Peter, it is surprising to me that in the excerpts of Bertholy's book you have put up so far there is barely mentioning of the importance of adequate tugging of the lead side. A lot of information however about the trail hand being used to keep the angle deep into the down swing. There seems to be some unbalance, IMHO , the trail side retaining of the angle is only useful if the lead side is really pulling the golf club along.
The trail hand/arm being used primarily for retaining the angle till impact leads me to believe that it is not being used as a power source in the swing. We are thus having a swing which is, as was custom at that time, mainly lead side pulling oriented.

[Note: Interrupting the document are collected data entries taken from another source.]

Calculated properties

Experimentally, unstrained ZnS (21R, R3m) has a = 3.82, c = 65.52 Å. Experimentally, unstrained ZnS (phase not stated) has a density of 4.088 g/cm³ (single crystal, 300 K). According to PBE, 24R-ZnS [R3m, no. 160] (+1.5% (11-20) biaxial strain) has a cell parameter along the c axis of 76.65 Å, a mass density of 3.932 g cm⁻³, a ⟨d_NN⟩ of 2.367 Å, a minimum distance from S to its nearest neighbors of 2.366 Å, a longest S–neighbour distance in the first coordination sphere of 2.385 Å and a relative change in the (11-20) interplanar spacing of -1.082 %.

According to PBE, corundum-type V2O3 (under uniaxial strain of +1.5% in the [0001] direction) (remark: doubtful: the run may have ended in a false, metastable or unconverged electronic or spin state) has a net spin moment of 0.51 Bohr magnetons per atom.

DFT results

[rev-vdW-DF2//r2SCAN+rVV10] clean Ru(0001) surface, reaction [CHO2]* + Hf(NMe2)4 → NMe2* + [CHO2]Hf(NMe2)3* (Hf(NMe2)4 = tetrakis(dimethylamido)hafnium) at a full inhibitor layer of HCOOH (bound by HCOOH → CHO2* + ½ H2; 7.6 per nm²), 1.57 nm² cell (remark: not checked against measurements; includes a rearrangement of the surface): energy change of reaction from isolated reactants to adsorbed products = -0.25 eV
[RPBE//rev-vdW-DF2] CH2CH(CH2)O* + O* → CH2CH(CH)O* + OH* step on the (111) surface of Mo (remark: not checked against measurements): ΔE_rxn (species adsorbed separately) = 0.49 eV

Computed values

Calculations on a 2D sheet of HBiSe$_{2}$O$_{6}$ [Cc] (3-layer-thick film) with r²SCAN+D3(BJ) yield a cleaving energy of 0.36 J m⁻².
Computed values

| Crystal | Symmetry | Functional | ΔE$_f$ [eV atom⁻¹] |
|---|---|---|---|
| Cs2Mg2W3O12 | P213 | r²SCAN+rVV10 | -2.58 |
| cesium hexachlorohafnate (Cs$_2$HfCl$_6$) | Fm$\bar{3}$m | DFT-r2SCAN | -2.34 |
| LaTc$_2$B$_2$ | Fddd | DFT-r2SCAN | -0.32 |
| CdAl2S4 | P21 | DFT-r2SCAN | -1.11 |
| SnGeO2 | P-1 | vdW-DF3-opt2 | -1.37 |
| SmCoGe$_2$ | Cmcm | DFT-r2SCAN | -0.64 |
| ScGa$_2$ | P6/mmm | DFT-r2SCAN | -0.61 |
| UAsTe | P4/nmm | DFT-r2SCAN | -1.01 |
| HfIrPt | Pnma | DFT-r2SCAN | -0.98 |
| Hf$_5$Pt$_4$Bi | Pmmn | r²SCAN+rVV10 | -0.98 |
| Pb$_2$CdCl$_2$F$_4$ | I4/mmm | r²SCAN+rVV10 | -2.23 |
| RaBaPt2Si2 | P21 | DFT-r2SCAN | -1.01 |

Calculated properties

Calculations on an O atom (bonded to 2 In, 1 Ga and 1 Zn; 2.68 Å from the defect) at an O vacancy holding one H (charge -1; as H on metal; the missing O was bonded to 2 In, 1 Ga and 1 Zn; nearest metals Zn at 1.8 Å, Ga at 1.9 Å, In at 2.0 Å, In at 2.6 Å and In at 3.8 Å) in amorphous InGaZnO4 of low density (5.24 g/cm³) with DFT (r2SCAN) (remark: not checked against measurements; a learned potential made the glass; it may ionize in a larger cell; metals trap two of the electrons, and in HSE06 such forms are almost never as stable as charge +1; without the cell's charged background, about 0.2 eV higher per unit of positive charge; with the core hole its sign may differ) yield an initial-state contribution to the O 1s binding energy shift from the average over O atoms in the defect-free film of 0.37 eV and an initial-state chemical shift of the O 1s XPS binding energy from the same atom's defect-free value of 0.10 eV.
Computed values

PBE0 predicts that Na2MnCl4 in Pbam (spins ferromagnetic) has a calculated energy band gap of 5.8 eV. DFT (PBEsol) gives wurtzite AlSb (biaxial ε<sub>∥</sub> = -2.25%, (10-10) plane) a strain-induced change in total energy of 10.36 meV/atom and an average in-plane stress (σ<sub>xx</sub> + σ<sub>yy</sub>)/2 (tensile > 0) of -2.534 GPa. PBE+D3(BJ) predicts that ScSb3Te6 in R3m has a volume of 31 Å^3/atom. PET-OMat-S (machine-learned potential) predicts that PtPdNi<sub>2</sub>Ge<sub>4</sub> in Pm (biaxial ε<sub>∥</sub> = -1%, (001) plane) has a volume of 15 Å^3/atom. r2SCAN+rVV10 gives TiO in Pm-3m a bulk modulus of 227 GPa. PET-MAD-S 1.6 (machine-learned potential) predicts that ordered Al<sub>0.25</sub>Ga<sub>0.75</sub>N in Cm (strained +1.5% in shear between [001] and [010]) has a strain-induced change in total energy of 0.908 meV/atom and a shear stress component of 1.747 GPa. DFT-LDA predicts that 2H-Si<sub>0.5</sub>Ge<sub>0.5</sub> has a Debye temperature from elastic constants of 469.5 K. DFT (PBE) gives rhombohedral KAsF<sub>6</sub> in R-3 (uniaxially strained by +3% along [11-20], zero transverse strain) a strain-induced change in total energy of -0.178 meV/atom and a uniaxial normal stress (compression negative) of 0.602 GPa. DFT (PBEsol) predicts that ordered Al<sub>0.2</sub>Sc<sub>0.8</sub>N in I4/m has a bulk modulus of 218 GPa. DFT (PBEsol) predicts that Ge<sub>5</sub>HfN<sub>8</sub> in Pm (remark: doubtful) has a hole effective mass (harmonic mean over directions) of 1.649 m0. DFT (PBEsol) predicts that 2H-SiC in P6<sub>3</sub>mc (under uniaxial strain of +1.2% in the [1-100] direction) (remark: without LO-TO splitting) has a highest phonon wavenumber at q = 0 (without LO–TO splitting) of 822 cm⁻¹. In the lab, unstrained SiC (3-layer polytype, F-43m) shows a highest zone-centre phonon of 795 cm⁻¹ (Raman). PET-OMAD-S (machine-learned potential) predicts that cubic perovskite RbGeI<sub>3</sub> has a longitudinal wave velocity of the polycrystalline aggregate of 2.801 km s⁻¹, a transverse sound velocity v<sub>t</sub> of the polycrystalline aggregate of 1.625 km s⁻¹ and a Debye temperature from elastic constants of 158.0 K. MACE-MPA-0 (machine-learned potential) predicts that Ga<sub>2</sub>AlN<sub>3</sub> in Cmc2<sub>1</sub> (biaxial ε<sub>∥</sub> = -1.6%, (001) plane) has a strain-induced change in total energy of 7.542 meV/atom and an average in-plane stress (σ<sub>xx</sub> + σ<sub>yy</sub>)/2 (tensile > 0) of -6.889 GPa. DFT (PBEsol) gives CaAl<sub>2</sub>S<sub>4</sub> in Fd-3m a density of 2.548 g/cm³, a nearest-neighbor distance averaged over all atoms of 2.476 Å, a length of lattice vector a of 10.50 Å and a mean distance between the calcium site and the 4 closest atoms of 2.592 Å. SCAN gives K2CaC2O6 in R-3m (-0.5% biaxial strain in the (0001) plane) (remark: doubtful) a hole effective mass (harmonic mean over directions) of 2.235 m0. PBE+SOC predicts that PbSrNF in R3m has a volume of 22 Å^3/atom. DFT (PBEsol) gives L11 NiCu an enthalpy of formation of 0.0 eV atom⁻¹. DFT (PBEsol) gives ordered Sc<sub>0.75</sub>Al<sub>0.25</sub>N in Cmmm (biaxial ε<sub>∥</sub> = +0.8%, (001) plane) a longest center-to-vertex distance in the Sc coordination polyhedron of 2.255 Å and a strain perpendicular to the (001) plane of -0.366 %. hybrid DFT (HSE06) predicts that β-MoSi<sub>2</sub> has a calculated energy band gap of 0.6 eV. PET-OMAD-S (machine-learned potential) predicts that Na3As-type Na<sub>3</sub>Sb (remark: without LO-TO splitting) has a highest phonon wavenumber at q = 0 (without LO–TO splitting) of 197 cm⁻¹. DFT-LDA predicts that WP<sub>2</sub> in Cmc2<sub>1</sub> (uniaxially strained by +2.4% along [100], zero transverse strain) has a DOS within ~0.2 eV of E<sub>F</sub> of 0.191 states/eV per atom and a uniaxial normal stress (compression negative) of 8.064 GPa. DFT (PBEsol) gives SrZrZn<sub>4</sub>Sb<sub>4</sub> in P2/m an enthalpy of formation of -0.2 eV atom⁻¹. hybrid DFT (HSE06) predicts that α-Si<sub>3</sub>N<sub>4</sub> (-3% biaxial strain in (0001), no Poisson relaxation) has a calculated energy band gap of 6.5 eV. In experiments on unstrained Si3N4 (P31c), the optical gap is 5.6 eV (powder, diffuse reflectance edge). DFT (r2SCAN) gives MgGeN<sub>2</sub> in R3m (biaxial ε<sub>∥</sub> = +0.8%, (0001) plane) a lowest optical phonon frequency at Γ (imaginary shown as negative) of 164.8 cm⁻¹.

DFT results

formula	symmetry	theory	result
rhombohedral SrLa3Pt8	R3m	r2SCAN meta-GGA	ħω_p (intraband, unscreened) 3.52 eV; first (lowest) plasmon energy 12.39 eV; −Re(ε)/Im(ε) at a wavelength of 633 nm 0.23; solar absorptance of an opaque sample 41 %; visible light transmittance of a 10 nm film 25 %; width of the photon-energy range with hyperbolic dispersion 0.00 eV
tetragonal Hf3Pt12Al	P4/mmm	r2SCAN meta-GGA	ħω_p (intraband, unscreened) 2.68 eV; lowest principal unscreened plasma frequency 2.47 eV; solar absorptance of an opaque sample 45 %; visible light transmittance of a 10 nm film 13 %; width of the photon-energy range with hyperbolic dispersion 0.00 eV; average interband ε₂ between 800 and 2500 nm 19
tetragonal Y5Cu4Ag	P4/mmm	r2SCAN meta-GGA	ħω_p (intraband, unscreened) 4.90 eV; lowest principal unscreened plasma frequency 4.59 eV; first (lowest) plasmon energy 11.92 eV; −Re(ε)/Im(ε) at a wavelength of 633 nm 0.56; solar absorptance of an opaque sample 38 %; visible light transmittance of a 10 nm film 51 %
hexagonal CaHf3N4	P63/mmc	r2SCAN meta-GGA	ħω_p (intraband, unscreened) 4.71 eV; lowest principal unscreened plasma frequency 4.01 eV; first (lowest) plasmon energy 2.45 eV; width of the transparency window above the plasmon 0.45 eV; −Re(ε)/Im(ε) at a wavelength of 633 nm 2.3; solar absorptance of an opaque sample 37 %
trigonal LaGaGe2	P-3m1	r2SCAN meta-GGA	ħω_p (intraband, unscreened) 3.68 eV; lowest principal unscreened plasma frequency 1.89 eV; first (lowest) plasmon energy 14.22 eV; −Re(ε)/Im(ε) at a wavelength of 633 nm 0.01; solar absorptance of an opaque sample 43 %; visible light transmittance of a 10 nm film 27 %
LaPd2Sn2	P21/m	r2SCAN meta-GGA	ħω_p (intraband, unscreened) 4.58 eV; lowest principal unscreened plasma frequency 3.62 eV; first (lowest) plasmon energy 12.27 eV; −Re(ε)/Im(ε) at a wavelength of 633 nm 0.44; solar absorptance of an opaque sample 41 %; visible light transmittance of a 10 nm film 41 %
SrAu2Zn	R-3m	r2SCAN meta-GGA	ħω_p (intraband, unscreened) 5.99 eV; lowest principal unscreened plasma frequency 3.44 eV; first (lowest) plasmon energy 7.65 eV; −Re(ε)/Im(ε) at a wavelength of 633 nm 1.2; solar absorptance of an opaque sample 32 %; visible light transmittance of a 10 nm film 42 %
cubic ScTiCoRu	F-43m	r2SCAN meta-GGA	ħω_p (intraband, unscreened) 3.66 eV; first (lowest) plasmon energy 14.02 eV; solar absorptance of an opaque sample 45 %; visible light transmittance of a 10 nm film 18 %; average interband ε₂ between 800 and 2500 nm 32
La2Pd3AgGe4	P-4m2	r2SCAN meta-GGA	ħω_p (intraband, unscreened) 4.80 eV; lowest principal unscreened plasma frequency 3.79 eV; first (lowest) plasmon energy 12.75 eV; −Re(ε)/Im(ε) at a wavelength of 633 nm 0.18; solar absorptance of an opaque sample 42 %; visible light transmittance of a 10 nm film 34 %
tetragonal Sc2Ni2Pd	P4/mbm	r2SCAN meta-GGA	ħω_p (intraband, unscreened) 4.07 eV; lowest principal unscreened plasma frequency 3.99 eV; first (lowest) plasmon energy 11.18 eV; −Re(ε)/Im(ε) at a wavelength of 633 nm 0.35; solar absorptance of an opaque sample 38 %; visible light transmittance of a 10 nm film 25 %
orthorhombic MoPt2	Cmcm	r2SCAN meta-GGA	ħω_p (intraband, unscreened) 4.19 eV; lowest principal unscreened plasma frequency 3.01 eV; solar absorptance of an opaque sample 37 %; visible light transmittance of a 10 nm film 8 %; width of the photon-energy range with hyperbolic dispersion 0.00 eV; average interband ε₂ between 800 and 2500 nm 42
orthorhombic RhGaGe2	Cmcm	r2SCAN meta-GGA	ħω_p (intraband, unscreened) 3.62 eV; lowest principal unscreened plasma frequency 2.47 eV; first (lowest) plasmon energy 17.92 eV; solar absorptance of an opaque sample 44 %; visible light transmittance of a 10 nm film 15 %; width of the photon-energy range with hyperbolic dispersion 0.01 eV
MgZn5	P6/mmm	r2SCAN meta-GGA	ħω_p (intraband, unscreened) 7.40 eV; lowest principal unscreened plasma frequency 7.33 eV; first (lowest) plasmon energy 11.87 eV; −Re(ε)/Im(ε) at a wavelength of 633 nm 0.51; solar absorptance of an opaque sample 24 %; visible light transmittance of a 10 nm film 14 %
cubic Hf2MnCo	Fm-3m	r2SCAN meta-GGA	ħω_p (intraband, unscreened) 3.35 eV; first (lowest) plasmon energy 18.91 eV; solar absorptance of an opaque sample 45 %; visible light transmittance of a 10 nm film 23 %; average interband ε₂ between 800 and 2500 nm 38
rhombohedral CaCo2Ga	R-3m	r2SCAN meta-GGA	ħω_p (intraband, unscreened) 4.74 eV; lowest principal unscreened plasma frequency 1.00 eV; first (lowest) plasmon energy 12.72 eV; −Re(ε)/Im(ε) at a wavelength of 633 nm 0.20; solar absorptance of an opaque sample 45 %; visible light transmittance of a 10 nm film 35 %
cubic Sr6Sb2ON	Fm-3m	r2SCAN+rVV10	ħω_p (intraband, unscreened) 2.68 eV; first (lowest) plasmon energy 8.90 eV; solar absorptance of an opaque sample 73 %; visible light transmittance of a 10 nm film 81 %; average interband ε₂ between 800 and 2500 nm 4.9
rhombohedral Sc4Rh2Ag	R-3m	r2SCAN meta-GGA	ħω_p (intraband, unscreened) 3.93 eV; lowest principal unscreened plasma frequency 3.83 eV; first (lowest) plasmon energy 10.79 eV; −Re(ε)/Im(ε) at a wavelength of 633 nm 0.27; solar absorptance of an opaque sample 47 %; visible light transmittance of a 10 nm film 37 %
hexagonal Y2ScCu6	P6/mmm	r2SCAN meta-GGA	ħω_p (intraband, unscreened) 5.35 eV; lowest principal unscreened plasma frequency 4.49 eV; first (lowest) plasmon energy 12.48 eV; −Re(ε)/Im(ε) at a wavelength of 633 nm 1.5; solar absorptance of an opaque sample 30 %; visible light transmittance of a 10 nm film 48 %
LaAgAuIn	F-43m	r2SCAN meta-GGA	ħω_p (intraband, unscreened) 4.48 eV; first (lowest) plasmon energy 11.82 eV; −Re(ε)/Im(ε) at a wavelength of 633 nm 0.99; solar absorptance of an opaque sample 35 %; visible light transmittance of a 10 nm film 45 %; average interband ε₂ between 800 and 2500 nm 52
hexagonal YAuZn4	P-6m2	r2SCAN meta-GGA	ħω_p (intraband, unscreened) 5.03 eV; lowest principal unscreened plasma frequency 4.64 eV; first (lowest) plasmon energy 11.46 eV; −Re(ε)/Im(ε) at a wavelength of 633 nm 0.18; solar absorptance of an opaque sample 38 %; visible light transmittance of a 10 nm film 28 %
hexagonal ThPtIn	P-62m	r2SCAN meta-GGA	ħω_p (intraband, unscreened) 2.86 eV; lowest principal unscreened plasma frequency 2.28 eV; first (lowest) plasmon energy 13.91 eV; solar absorptance of an opaque sample 45 %; visible light transmittance of a 10 nm film 20 %; width of the photon-energy range with hyperbolic dispersion 0.00 eV
Sr2RhPd3Ge4	P-4m2	r2SCAN meta-GGA	ħω_p (intraband, unscreened) 4.61 eV; lowest principal unscreened plasma frequency 2.91 eV; first (lowest) plasmon energy 13.10 eV; −Re(ε)/Im(ε) at a wavelength of 633 nm 0.75; solar absorptance of an opaque sample 35 %; visible light transmittance of a 10 nm film 39 %
cubic LiMnNiGe	F-43m	r2SCAN meta-GGA	ħω_p (intraband, unscreened) 5.32 eV; first (lowest) plasmon energy 1.27 eV; width of the transparency window above the plasmon 0.00 eV; solar absorptance of an opaque sample 50 %; visible light transmittance of a 10 nm film 29 %; average interband ε₂ between 800 and 2500 nm 7.1
VCr2Ir5	Immm	r2SCAN meta-GGA	ħω_p (intraband, unscreened) 5.59 eV; lowest principal unscreened plasma frequency 5.28 eV; solar absorptance of an opaque sample 33 %; visible light transmittance of a 10 nm film 9 %; width of the photon-energy range with hyperbolic dispersion 0.00 eV; average interband ε₂ between 800 and 2500 nm 52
According to r2SCAN ΔSCF on r2SCAN+rVV10 geometries, an N atom (in C6H20HfLaN3O2; bonded to 2 C and Hf; one of 2 alike) of the adsorbed product of the step La-O-H* + Hf(NMe2)4 → La-O-Hf(NMe2)3* + HNMe2 (earlier: LaCp3 binds at O-H and loses Cp as CpH, then H2O replaces the grafted group's Cp with OH, releasing CpH (twice)) on hydroxylated α-cristobalite SiO2(101) (single silanols, 4.9 OH/nm²) (surface coverage 0.61 nm⁻²) (remark: not checked against measurements; the product may have lower forms) has a ΔBE_initial(N 1s) relative to N bound to 2 C and Hf in gas-phase TDMAHf of 0.78 eV. According to r2SCAN-D4/SMD//B3LYP-D4, the aqueous cleavage of the Si-O bond of Si(OSi(OH)3)F2-OSi(OH)3 (a cluster model of SiO2) by HF (3 further explicit waters, etchant at 1 mol/L, associative path) (remark: this method missed its lab check) has a reactant-complex free energy at 25 °C, referenced to the free reactants of 1.4 kJ/mol, a ΔG_TS1 referenced to the separate reactants (Si–F bond making and H transfer, T = 25 °C) of 28.2 kJ/mol, a ΔG of the first intermediate (adduct) vs. separated reactants at 25 °C of 4.5 kJ/mol, a Gibbs free energy of the second intermediate (adduct) relative to the separated reactants at 25 °C of 17.5 kJ/mol, a Gibbs energy ΔG of the Si–O bond-breaking transition state TS3 at 25 °C referenced to infinitely separated reactants of 25.1 kJ/mol and a G_rel of the product complex (25 °C, reference: infinitely separated reactants) of 14.4 kJ/mol. At the rev-vdW-DF2 level, one H atom in Ir(111) (substitutional site, top surface layer) (H sits at the side of the vacancy, whose formation is included) shows a height of H relative to the top atomic plane of the clean surface of 0.90 Å, an off-center displacement of H of 1.91 Å, a minimum H–Ir interatomic distance of 1.80 Å, a Bader charge on H of -0.12 e and a Δr_max (host atoms) of 0.05 Å. According to DD-r2SCAN, Au on Si's site next to In on Si's site in diamond cubic Si in Fd-3m (net spin 2 μB at charge 0 and 1 μB at charge -1) (remark: the spin is unsure) has a generalised configuration coordinate offset ΔQ between the 0 and -1 charge states of 2.31 amu^½ Å and a largest atomic displacement between the 0 and -1 charge states of 0.12 Å. According to r2SCAN-D4//ωB97X-D3(BJ), the product complex of the gas-phase protolysis RuCp2 + HCOOH → Ru(HCOO)Cp + CpH (multiplicity = 1) (remark: not checked against measurements) has a ΔH(298 K) relative to separated reactants of 70.5 kJ/mol. According to DFT-r2SCAN, an O atom (neighbours Zn at 1.96 Å (which has 4 O), Zn at 2.02 Å (4 O), In at 2.15 Å (5 O), In at 2.20 Å (5 O)) in amorphous In-Ga-Zn-O (In:Ga:Zn = 2:3:1) (melt-quench model no. 1, without defects) (remark: not checked against measurements; a learned potential made the glass) has an O 1s BE shift (initial state only) vs. mean O BE of the defect-free film of 0.33 eV. At the RPBE//rev-vdW-DF2 level, the Si-terminated C49-TiSi2(021) slab (cell edges a < c < b) with adsorbed SiI2CH3 (remark: the same calculation in rev-vdW-DF2 missed its lab check) shows a formation energy with CH4(g), SiH4(g), HI(g) and H2(g) as reference species of -1.10 eV. According to DFT-r2SCAN, an O atom (neighbours In at 2.07 Å (which has 6 O), In at 2.10 Å (6 O), In at 2.10 Å (5 O); 2.62 Å from the defect) at interstitial H (charge -1; as H on metal; nearest metals In at 1.8 Å, In at 2.1 Å, In at 3.1 Å, In at 3.5 Å and In at 3.7 Å) in a-InGaO (In:Ga = 3:1) (remark: not checked against measurements; a learned potential made the glass; usually not the lowest form at this charge; without the cell's charged background, about 0.2 eV higher per unit of positive charge; with the core hole its sign may differ) has an O 1s BE shift (initial state only) vs. mean O BE of the defect-free film of -0.71 eV and an initial-state O 1s core-level binding energy shift relative to the same atom in the defect-free structure of -1.06 eV. At the r2SCAN+rVV10//rev-vdW-DF2 level, the reaction SiSiSi* → Si2* + Si* on Rh(211) (remark: not checked against measurements; an adsorbate's atoms are at most weakly bonded to each other; the slab's lower magnetic state isn't used) shows a surface reaction energy ΔE, each adsorbate in its own cell of -0.28 eV. According to ωB97M(2)//PBE0-D3(BJ), the gas-phase reaction Mg(Me-amd)2 + H2O → Mg(OH)(Me-amd) + HMe-amd (Me-amd: N,N'-dimethylacetamidinato) (remark: not checked against measurements) has an enthalpy of reaction at 298 K of 50.2 kJ/mol. According to PBEsol ΔSCF on r2SCAN+rVV10 geometries, a Br atom (in Br2Si; bonded to Si) of reacted SiBr4 (split into Br2Si (on O and Ru) and 2 × Br (on Ru)) on Ru(0001) with one hcp-bound O atom per four top-layer Ru atoms (2×2 periodicity) (surface coverage 0.99 nm⁻²) (remark: not checked against measurements; other products may be lower) has a BE(Br 3d5/2) + Φ(adsorbate-free surface) − BE(Br 3d5/2, Br bonded to Si in SiBr4 gas) of -2.39 eV. According to ωB97M-V//ωB97X-D3(BJ), the gas-phase dissociation YCl2(SMe)⁻ → YCl(SMe)⁻ + Cl (remark: not checked against measurements) has a dissociation energy D_0 of 5.34 eV. At the CCSD(T)//ωB97X-D3(BJ) level, I⁻ formation from gaseous ZrClI by electron-induced ion-pair dissociation, leaving ZrCl⁺ (remark: not checked against measurements) shows a thermochemical reaction threshold ΔE(0 K) of 7.51 eV. At the ωB97X-D3(BJ) level, gaseous HfCp(NMe2) (name: (cyclopentadienyl)(dimethylamido)hafnium) shows a shortest distance from the central hafnium atom to a ligand carbon atom of 2.531 Å, a longest Hf–C distance from the central atom to a ligand of 2.563 Å, a Hf–N separation of 2.039 Å and a Cp(centroid)–Hf–N angle of 178 degrees. According to harmonic transition-state theory on RPBE//rev-vdW-DF2, *AlH2 + *CoCl2 → *AlH2Cl + *CoCl on the mixed Al/Co-terminated CoAl(110) surface (remark: the program warned about an electronic state; the saddle is only one stage's, and another may be higher; DFT didn't follow the whole path) has a base-10 logarithm of the per-site reverse rate constant in s⁻¹ at 300 °C and unit coverages of -1.9. According to transition-state theory on HSE06-D3(BJ)//r2SCAN+rVV10, the reaction CH3* + H* → CH4(g) (recombinative desorption) at two neighbouring top atoms (Ga-CH3 and Ga-H) on otherwise H-covered Al0.25Ga0.75N(0001) (H on three top atoms in four, 1.04 nm² cell) (remark: r2SCAN+rVV10 missed its lab check on barriers; one random arrangement of the alloy) has a log k (base 10, s⁻¹), 700 °C of -0.3, a log k (base 10, s⁻¹), 900 °C of 2.0 and a log k (base 10, s⁻¹), 1100 °C of 3.6. According to PBE0-D3(BJ)//ωB97X-D3(BJ), the gas-phase dissociation SnCl4(NCMe) → SnCl4 + MeCN (NCMe: acetonitrile) (remark: not checked against measurements) has a BDE at 0 K of 0.29 eV. According to rev-vdW-DF2, one boron atom incorporated on the nickel sublattice of NiAl at 4.2 Å below the Al/Ni-terminated (110) face (remark: this method missed its lab check on pure metals) has a ΔE for host + BH3(g) → host with B replacing one Ni + 3/2 H2(g) + Ni(s, ferromagnetic) of 1.70 eV. According to scalar-relativistic MP2, the O–Si pair (neutral atoms, isolated) (lowest-energy state found, with respect to the isolated atoms) (remark: not checked against measurements) has a V(r = 0.1 Å) of 8486.1 eV, a V(r = 0.125 Å) of 5960.3 eV, a V(r = 0.15 Å) of 4409.3 eV, a V(r = 0.2 Å) of 2665.8 eV, a V(r = 0.25 Å) of 1722.1 eV and a V(r = 0.3 Å) of 1148.5 eV. At the r2SCAN-D4//ωB97X-D3(BJ) level, the gas-phase dissociative electron attachment e⁻ + Te(OMe) → Te⁻ + OCH3 (remark: not checked against measurements) shows a thermochemical reaction threshold ΔE(0 K) of 0.09 eV. According to PBE0-D3(BJ)/SMD//B3LYP-D4, Si–O scission in Si(OH)2F-OH by HF2⁻(aq) (3 added explicit waters, c(etchant) = 1 mol/L, along the associative path) (remark: this method missed its lab check) has a G_rel of the product complex (25 °C, reference: infinitely separated reactants) of -9.7 kJ/mol. According to rev-vdW-DF2, the elementary step Al(CH3CH(CH2)CH3)3I* + TiI3* → Al(CH3CH(CH2)CH3)2I* + Ti(CH3CH(CH2)CH3)I3* on the Al termination of Al3Ti(110) (remark: this method puts whole depositions too far uphill) has a surface reaction energy ΔE, each adsorbate in its own cell of -0.28 eV. According to r2SCAN+rVV10, a bilayer of α-In2Se3-type In2S3 (fourfold side up) on α-In2Se3-type In2S3 (fourfold side down) in AbBcA BcAaB stacking (site order: bottom to top, uppercase = anion) (remark: not checked against measurements) has a vertical distance between the nearest atomic planes of adjacent layers of 2.968 Å, a rigid-layer shear (C) mode frequency of 15.3 cm⁻¹ and an interlayer breathing mode of rigid layers of 24.7 cm⁻¹. According to rev-vdW-DF2, Mo(111) with adsorbed Mo(CO)2(NO) has a length of the Mo–N bond in the adsorbed state of 2.11 Å and a length of the N–O bond in the adsorbed state of 1.45 Å.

I feel that there are likely people on this forum having problems relating to the Bertholy Method - those with a short back swing (difficult to have a drop of 12 inches ) and who are trail side arm/hand oriented. will have to do a major conceptual change re. to their golf swing.
It always intrigues me that golf instruction sometimes tends to result in such dogmatic statements. Bertholy is rather strong on condemning the trail side as was done by many other golf instructors of that period.. My fun, strange enough, last year when I found this forum, was discovering, after nearly 30 years of pulling the golf club, the active use of my trail hand/arm.
Went only a few days ago for the first time hitting some balls with a 8I. I did swinging in a variety of ways to re-discover the multiple sensations of a golf swing. I readily found that the sa trail side hitting action, by far, gave the least dispersion in direction and trajectory. Short back swing, hands slightly separated on the grip, using a semi extended trail index finger for sensing the shaft and applying pressure on it during the swing.
Peter, are you now trying to bewitch me back to a puller type of swing when I just discovered on this forum the exquisite pleasure of simple sa hitting with my trail side hand/arm ? IMA is fun and relatively easy, Bertholy proposes an arduous and long struggle to get to golf nirvana, and as I discovered, rather risky for my fragile wrists. But, no pain no gain.